On Sat, 31 Aug 2019 at 11:47, Boris Brezillon
<boris.brezillon@collabora.com> wrote:
> Right now, the transient memory allocator implements its own BO caching
> mechanism, which is not really needed since we already have a generic
> BO cache. Let's simplify things a bit.
>
> [...]
>
>          bool fits_in_current = (batch->transient_offset + sz) < TRANSIENT_SLAB_SIZE;
>
> +        if (likely(batch->transient_bo && fits_in_current)) {
> +                /* We can reuse the current BO, so get it */
> +                [...]
>          } else {
> -                /* Create a new BO and reference it */
> -                bo = panfrost_drm_create_bo(screen, ALIGN_POT(sz, 4096), 0);
> +                size_t bo_sz = sz < TRANSIENT_SLAB_SIZE ?
> +                               TRANSIENT_SLAB_SIZE : ALIGN_POT(sz, 4096);

Should we record the size of the allocated transient BO here, so we
can use the whole BO for transients when we allocate more than the
slab size?

Cheers,
Daniel
On Sat, 31 Aug 2019 17:10:47 +0100
Daniel Stone <daniel@fooishbar.org> wrote:

> Hi Boris,
> 
> On Sat, 31 Aug 2019 at 11:47, Boris Brezillon
> <boris.brezillon@collabora.com> wrote:
> > Right now, the transient memory allocator implements its own BO caching
> > mechanism, which is not really needed since we already have a generic
> > BO cache.

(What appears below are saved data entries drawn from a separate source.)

{"formula": "(112)-oriented tetragonal Mn3Co4Ge surface", "sg": "I4/mmm, No. 139", "xc": "DFT-r2SCAN", "surface energy σ [J/m²]": 2.17}
{"formula": "(321)-oriented cubic La4Sn3 surface", "sg": "I-43d, No. 220", "xc": "DFT-r2SCAN", "surface energy σ [J/m²]": 0.93}
{"formula": "(10-1)-oriented monoclinic KMoOCl5 surface", "sg": "C2/m, No. 12", "xc": "r2SCAN+rVV10", "surface energy σ [J/m²]": 0.11}
{"formula": "(001)-oriented triclinic ordered In2Zr0.5Ti0.5Se5 surface", "sg": "P1, No. 1", "xc": "r2SCAN+rVV10", "remark": "may be polar", "surface energy σ [J/m²]": 0.40}
{"formula": "(103)-oriented tetragonal Zn2SiSe4 surface", "sg": "I-4, No. 82", "xc": "r2SCAN+rVV10", "remark": "may be polar", "surface energy σ [J/m²]": 0.68}
{"formula": "(201)-oriented tetragonal Re2BeB2 surface", "sg": "P4/mbm, No. 127", "xc": "DFT-r2SCAN", "surface energy σ [J/m²]": 2.70}
{"formula": "(001)-oriented tetragonal Ni4O5 surface", "sg": "I4/m, No. 87", "xc": "DFT-r2SCAN", "surface energy σ [J/m²]": 1.05}
{"formula": "(11-20)-oriented rhombohedral CsTaBr6 surface", "sg": "R-3, No. 148", "xc": "r2SCAN+rVV10", "surface energy σ [J/m²]": 0.14}
{"formula": "(0001)-oriented rhombohedral LaBiO3 surface", "sg": "R-3, No. 148", "xc": "DFT-r2SCAN", "surface energy σ [J/m²]": 0.21}
{"formula": "Rb2SnTe4", "sg": "P21/m", "case": "(001) surface", "xc": "r2SCAN+rVV10", "surface energy σ [J/m²]": 0.15}
{"formula": "(210)-oriented tetragonal Mo5Si3 surface", "xc": "DFT-r2SCAN", "surface energy σ [J/m²]": 2.61}
{"formula": "(001)-oriented monoclinic Sr2Si5N8 surface", "sg": "Cc, No. 9", "xc": "DFT-r2SCAN", "remark": "may be polar", "surface energy σ [J/m²]": 2.07}
{"formula": "(100)-oriented cubic PrOs2 surface", "sg": "Fd-3m, No. 227", "xc": "DFT-r2SCAN", "surface energy σ [J/m²]": 1.76}
{"formula": "(010)-oriented orthorhombic Sc4GaO surface", "sg": "Cmcm, No. 63", "xc": "DFT-r2SCAN", "remark": "perhaps lowered by a distortion", "surface energy σ [J/m²]": 1.53}
{"formula": "(001)-oriented orthorhombic Zr3NbN2 surface", "sg": "Amm2, No. 38", "xc": "DFT-PBEsol", "surface energy σ [J/m²]": 2.35}
{"formula": "LiGaSi5As6", "sg": "P31m", "case": "(0001) surface", "xc": "DFT-r2SCAN", "remark": "may be polar", "surface energy σ [J/m²]": 0.23}
{"formula": "(210)-oriented cubic Nb12Ge3Sb surface", "sg": "Fm-3, No. 202", "xc": "DFT-r2SCAN", "surface energy σ [J/m²]": 2.09}
{"formula": "(100)-oriented zircon-type HfSiO4 surface", "xc": "DFT-r2SCAN", "surface energy σ [J/m²]": 1.16}
{"formula": "(101)-oriented tetragonal La2GeS surface", "sg": "I41/amd, No. 141", "xc": "DFT-r2SCAN", "surface energy σ [J/m²]": 0.87}
{"formula": "(110)-oriented tetragonal NbV3O10 surface", "sg": "I4/mmm, No. 139", "xc": "r2SCAN+rVV10", "surface energy σ [J/m²]": 0.62}
{"formula": "PbSbPS", "sg": "R3m", "case": "(10-14) surface", "xc": "DFT-r2SCAN", "surface energy σ [J/m²]": 0.28}
{"formula": "(102)-oriented monoclinic Ca2MgZn4ON4 surface", "sg": "P21/m, No. 11", "xc": "DFT-r2SCAN", "surface energy σ [J/m²]": 1.10}
{"formula": "Mg2CdGa2Sb2Se3", "sg": "Imm2", "case": "(152) surface", "xc": "DFT-r2SCAN", "surface energy σ [J/m²]": 0.49}
{"formula": "(332)-oriented cubic Ag3Ge2Si3P6 surface", "sg": "I-43m, No. 217", "xc": "DFT-r2SCAN", "remark": "may be polar", "surface energy σ [J/m²]": 1.06}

Let's simplify things a bit.
> >
> > [...]
> >
> >          bool fits_in_current = (batch->transient_offset + sz) < TRANSIENT_SLAB_SIZE;
> >
> > +        if (likely(batch->transient_bo && fits_in_current)) {
> > +                /* We can reuse the current BO, so get it */
> > +                [...]
> >          } else {
> > -                /* Create a new BO and reference it */
> > -                bo = panfrost_drm_create_bo(screen, ALIGN_POT(sz, 4096), 0);
> > +                size_t bo_sz = sz < TRANSIENT_SLAB_SIZE ?
> > +                               TRANSIENT_SLAB_SIZE : ALIGN_POT(sz, 4096);  
> 
> Should we record the size of the allocated transient BO here, so we
> can use the whole BO for transients when we allocate more than the
> slab size?

Absolutely. I'll fix that.

Thanks,

Boris
On Sat, 31 Aug 2019 19:21:04 +0200
Boris Brezillon <boris.brezillon@collabora.com> wrote:

> On Sat, 31 Aug 2019 17:10:47 +0100
> Daniel Stone <daniel@fooishbar.org> wrote:
> 
> > Hi Boris,
> > 
> > On Sat, 31 Aug 2019 at 11:47, Boris Brezillon
> > <boris.brezillon@collabora.com> wrote:  
> > > Right now, the transient memory allocator implements its own BO caching
> > > mechanism, which is not really needed since we already have a generic
> > > BO cache. Let's simplify things a bit.
> > >
> > > [...]
> > >
> > >          bool fits_in_current = (batch->transient_offset + sz) < TRANSIENT_SLAB_SIZE;
> > >
> > > +        if (likely(batch->transient_bo && fits_in_current)) {
> > > +                /* We can reuse the current BO, so get it */
> > > +                [...]
> > >          } else {
> > > -                /* Create a new BO and reference it */
> > > -                bo = panfrost_drm_create_bo(screen, ALIGN_POT(sz, 4096), 0);
> > > +                size_t bo_sz = sz < TRANSIENT_SLAB_SIZE ?
> > > +                               TRANSIENT_SLAB_SIZE : ALIGN_POT(sz, 4096);    
> > 
> > Should we record the size of the allocated transient BO here, so we
> > can use the whole BO for transients when we allocate more than the
> > slab size?  
> 
> Absolutely. I'll fix that.

Hm, that would require a few changes, and that's actually not really
related to this patch. But I can definitely have a follow-up patch that
does what you suggest.